§ **Exercise directions**
If a line comes after the one containing "O 3.212 -3.73 -16.455", leave it out; copy every line before it, and that line too, exactly as written, starting from the first line of the entries.

§ **Information shown**
Relaxed structures: Mg2Zn5O7

One point defect at a time was put into Mg2Zn5O7: O vacancy (site 1 of 7); O vacancy (site 3 of 7); Zn vacancy (site 3 of 5). The perfect cell has 42 atoms. Its lattice was held, and the atoms relaxed.

A neutral O vacancy (site 1 of 7) in Mg2Zn5O7 (R3m), 42-atom cell, relaxed in r2SCAN:
41
Lattice="4.8361 -2.7921 0 -4.8361 -2.7921 0 1.612 -0.9307 -18.3566" pbc="T T T"
O -3.224 -3.709 -16.455
O 0.012 -3.73 -16.455
O 3.212 -3.73 -16.455
Zn -1.605 -2.796 -15.754
Zn 1.612 -2.784 -15.754
Zn 4.829 -2.797 -15.754
O -1.61 -2.793 -13.789
O 1.612 -2.79 -13.789
O 4.834 -2.793 -13.789
Mg 1.612 -4.653 -13.152
Mg 0 -1.862 -13.147
Mg 3.224 -1.861 -13.147
O -1.611 -4.653 -11.177
O 1.611 -4.653 -11.181
O 0 -1.863 -11.177
Zn -3.224 -3.722 -10.486
Zn 0.001 -3.723 -10.48
Zn 3.223 -3.723 -10.486
O 0 -3.723 -8.512
O 3.224 -3.723 -8.52
O 1.612 -0.93 -8.52
Zn -1.615 -2.79 -7.845
Zn 1.615 -2.79 -7.845
Zn 4.836 -2.796 -7.845
O -1.624 -2.785 -5.875
O 1.624 -2.785 -5.875
O 4.836 -2.806 -5.875
Zn -1.593 -4.642 -5.202
Zn 1.593 -4.642 -5.202
Zn 0 -1.884 -5.202
O -1.574 -4.631 -3.23
O 1.574 -4.631 -3.23
O 0 -1.906 -3.23
Zn 3.224 -3.723 -2.65
Zn 1.612 -0.931 -2.65
Zn 0 -3.723 -2.314
O 3.224 -3.723 -0.645
O 1.612 -0.931 -0.645
Mg -1.624 -2.785 -0.068
Mg 1.625 -2.785 -0.068
Mg 0 -0.014 -0.068

A neutral O vacancy (site 1 of 7) in Mg2Zn5O7 (R3m), 42-atom cell, relaxed in PBEsol:
41
Lattice="4.838 -2.7932 0 -4.838 -2.7932 0 1.6127 -0.9311 -18.3378" pbc="T T T"
O -3.225 -3.71 -16.433
O 0.012 -3.731 -16.433
O 3.213 -3.731 -16.433
Zn -1.605 -2.797 -15.738
Zn 1.613 -2.785 -15.738
Zn 4.831 -2.798 -15.738
O -1.611 -2.794 -13.776
O 1.613 -2.791 -13.776
O 4.836 -2.795 -13.776
Mg 1.612 -4.655 -13.14
Mg 0 -1.863 -13.134
Mg 3.226 -1.862 -13.134
O -1.612 -4.655 -11.157
O 1.612 -4.655 -11.161
O 0 -1.863 -11.157
Zn -3.225 -3.723 -10.473
Zn 0.001 -3.725 -10.467
Zn 3.225 -3.725 -10.473
O 0 -3.724 -8.499
O 3.225 -3.724 -8.507
O 1.613 -0.931 -8.507
Zn -1.615 -2.792 -7.838
Zn 1.615 -2.791 -7.838
Zn 4.838 -2.797 -7.838
O -1.624 -2.787 -5.868
O 1.624 -2.787 -5.868
O 4.838 -2.806 -5.868
Zn -1.595 -4.645 -5.201
Zn 1.595 -4.645 -5.201
Zn 0 -1.882 -5.201
O -1.576 -4.634 -3.228
O 1.576 -4.634 -3.228
O 0 -1.904 -3.228
Zn 3.225 -3.724 -2.645
Zn 1.613 -0.931 -2.645
Zn 0 -3.724 -2.338
O 3.226 -3.724 -0.649
O 1.613 -0.931 -0.649
Mg -1.619 -2.79 -0.07
Mg 1.619 -2.79 -0.07
Mg 0 -0.008 -0.07

A neutral O vacancy (site 3 of 7) in Mg2Zn5O7 (R3m), 42-atom cell, relaxed in r2SCAN:
41
Lattice="4.8361 -2.7921 0 -4.8361 -2.7921 0 1.612 -0.9307 -18.3566" pbc="T T T"
O -3.223 -3.722 -16.423
O -0.001 -3.722 -16.432
O 3.224 -3.724 -16.423
Zn 0 -5.583 -15.726
Zn -1.611 -2.793 -15.721
Zn 1.611 -2.793 -15.726
O -1.612 -2.792 -13.74
O 1.612 -2.792 -13.748
O 4.836 -2.792 -13.748
Mg 1.61 -4.652 -13.106
Mg 0.003 -1.86 -13.106
Mg 3.224 -1.865 -13.106
O 1.601 -4.647 -11.121
O 0.012 -1.855 -11.121
O 3.224 -1.875 -11.121
Zn -3.206 -3.713 -10.426
Zn -0.018 -3.713 -10.426
Zn 3.224 -3.743 -10.426
O 3.224 -3.773 -8.445
O -3.181 -3.698 -8.445
O -0.043 -3.698 -8.446
Zn 1.612 -2.792 -7.847
Zn 4.836 -2.792 -7.847
Zn -1.612 -2.792 -7.575
O 1.612 -2.792 -5.864
O 4.836 -2.792 -5.864
Zn 1.745 -4.73 -5.329
Zn -1.612 -4.5 -5.329
Zn -0.133 -1.938 -5.329
O 1.632 -4.665 -3.353
O -1.612 -4.631 -3.353
O -0.019 -1.873 -3.353
Zn 0.017 -3.732 -2.675
Zn 3.224 -3.704 -2.675
Zn 1.595 -0.94 -2.675
O 0.004 -3.725 -0.693
O 3.224 -3.718 -0.693
O 1.608 -0.933 -0.693
Mg -1.612 -2.792 -0.062
Mg 1.612 -2.792 -0.05
Mg 4.836 -2.792 -0.05

A neutral O vacancy (site 3 of 7) in Mg2Zn5O7 (R3m), 42-atom cell, relaxed in PBEsol:
41
Lattice="4.838 -2.7932 0 -4.838 -2.7932 0 1.6127 -0.9311 -18.3378" pbc="T T T"
O -3.224 -3.724 -16.403
O -0.001 -3.724 -16.413
O 3.225 -3.725 -16.403
Zn 0 -5.585 -15.709
Zn -1.611 -2.794 -15.704
Zn 1.611 -2.794 -15.709
O 0 -5.586 -13.736
O -1.612 -2.793 -13.728
O 1.612 -2.793 -13.736
Mg 1.61 -4.654 -13.092
Mg 0.003 -1.86 -13.092
Mg 3.225 -1.865 -13.092
O 1.601 -4.648 -11.099
O 0.012 -1.855 -11.099
O 3.225 -1.876 -11.099
Zn -3.207 -3.714 -10.409
Zn -0.018 -3.714 -10.409
Zn 3.225 -3.745 -10.409
O 3.225 -3.775 -8.429
O -3.181 -3.699 -8.429
O -0.044 -3.699 -8.43
Zn 1.613 -2.793 -7.836
Zn 4.838 -2.793 -7.836
Zn -1.613 -2.793 -7.559
O 1.613 -2.793 -5.856
O 4.838 -2.793 -5.856
Zn 1.747 -4.733 -5.329
Zn -1.613 -4.5 -5.329
Zn -0.134 -1.94 -5.329
O 1.633 -4.667 -3.355
O -1.613 -4.632 -3.355
O -0.02 -1.874 -3.355
Zn 0.017 -3.734 -2.679
Zn 3.225 -3.705 -2.679
Zn 1.596 -0.941 -2.679
O 0.004 -3.727 -0.702
O 3.226 -3.719 -0.702
O 1.608 -0.934 -0.702
Mg -1.613 -2.793 -0.069
Mg 1.613 -2.794 -0.055
Mg 4.838 -2.793 -0.055

A neutral Zn vacancy (site 3 of 5) in Mg2Zn5O7 (R3m), 42-atom cell, spin-polarized, relaxed in r2SCAN:
41
Lattice="4.8361 -2.7921 0 -4.8361 -2.7921 0 1.612 -0.9307 -18.3566" pbc="T T T"
O 0.001 -3.723 -16.409
O 3.224 -3.722 -16.414
O 1.611 -0.931 -16.414
Zn -1.613 -2.792 -15.732
Zn 1.613 -2.792 -15.729
Zn 4.836 -2.793 -15.729
O -1.613 -2.792 -13.767
O 1.612 -2.792 -13.761
O 4.836 -2.792 -13.761
Mg -1.612 -4.652 -13.141
Mg 1.613 -4.654 -13.141
Mg -0.002 -1.862 -13.141
O 1.619 -4.658 -11.171
O -1.612 -4.644 -11.172
O -0.008 -1.866 -11.172
Zn -3.213 -3.716 -10.467
Zn -0.012 -3.716 -10.467
Zn 3.224 -3.736 -10.467
O 0.203 -3.84 -8.568
O 3.224 -3.489 -8.568
O 1.409 -1.048 -8.568
Zn 1.612 -2.792 -7.832
Zn 4.836 -2.792 -7.832
O 1.612 -2.792 -5.873
O 4.836 -2.792 -5.873
O -1.612 -2.792 -5.721
Zn 1.629 -4.663 -5.257
Zn -1.612 -4.635 -5.256
Zn -0.016 -1.871 -5.256
O 1.6 -4.647 -3.266
O 0.012 -1.855 -3.266
O 3.224 -1.876 -3.266
Zn -3.214 -3.717 -2.617
Zn -0.01 -3.717 -2.617
Zn 3.224 -3.735 -2.617
O -3.222 -3.722 -0.645
O -0.002 -3.722 -0.645
O 3.224 -3.725 -0.645
Mg -1.612 -2.792 -0.021
Mg 1.612 -2.792 -0.028
Mg 4.836 -2.792 -0.028

A neutral Zn vacancy (site 3 of 5) in Mg2Zn5O7 (R3m), 42-atom cell, spin-polarized, relaxed in PBEsol:
41
Lattice="4.838 -2.7932 0 -4.838 -2.7932 0 1.6127 -0.9311 -18.3378" pbc="T T T"
O 0.001 -3.725 -16.388
O 3.225 -3.723 -16.394
O 1.612 -0.931 -16.394
Zn -1.614 -2.793 -15.715
Zn 1.613 -2.793 -15.711
Zn 4.838 -2.794 -15.711
O -1.614 -2.793 -13.755
O 1.612 -2.793 -13.749
O 4.838 -2.793 -13.749
Mg -1.613 -4.653 -13.126
Mg 1.614 -4.656 -13.126
Mg -0.002 -1.863 -13.126
O 1.621 -4.66 -11.15
O -1.613 -4.644 -11.15
O -0.01 -1.867 -11.15
Zn -3.214 -3.717 -10.446
Zn -0.013 -3.717 -10.446
Zn 3.225 -3.737 -10.446
O 0.198 -3.838 -8.552
O 3.225 -3.496 -8.553
O 1.415 -1.045 -8.553
Zn 1.613 -2.793 -7.834
Zn 4.838 -2.793 -7.834
O 1.613 -2.794 -5.866
O 4.839 -2.794 -5.866
O -1.612 -2.794 -5.716
Zn 1.632 -4.667 -5.258
Zn -1.612 -4.634 -5.257
Zn -0.018 -1.873 -5.257
O 1.6 -4.648 -3.265
O 0.014 -1.855 -3.264
O 3.226 -1.878 -3.264
Zn -3.213 -3.718 -2.619
Zn -0.011 -3.718 -2.619
Zn 3.226 -3.738 -2.619
O -3.223 -3.723 -0.652
O -0.002 -3.723 -0.652
O 3.226 -3.727 -0.652
Mg -1.612 -2.794 -0.025
Mg 1.613 -2.793 -0.033
Mg 4.838 -2.794 -0.033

§ **Your response**
Relaxed structures: Mg2Zn5O7

One point defect at a time was put into Mg2Zn5O7: O vacancy (site 1 of 7); O vacancy (site 3 of 7); Zn vacancy (site 3 of 5). The perfect cell has 42 atoms. Its lattice was held, and the atoms relaxed.

A neutral O vacancy (site 1 of 7) in Mg2Zn5O7 (R3m), 42-atom cell, relaxed in r2SCAN:
41
Lattice="4.8361 -2.7921 0 -4.8361 -2.7921 0 1.612 -0.9307 -18.3566" pbc="T T T"
O -3.224 -3.709 -16.455
O 0.012 -3.73 -16.455
O 3.212 -3.73 -16.455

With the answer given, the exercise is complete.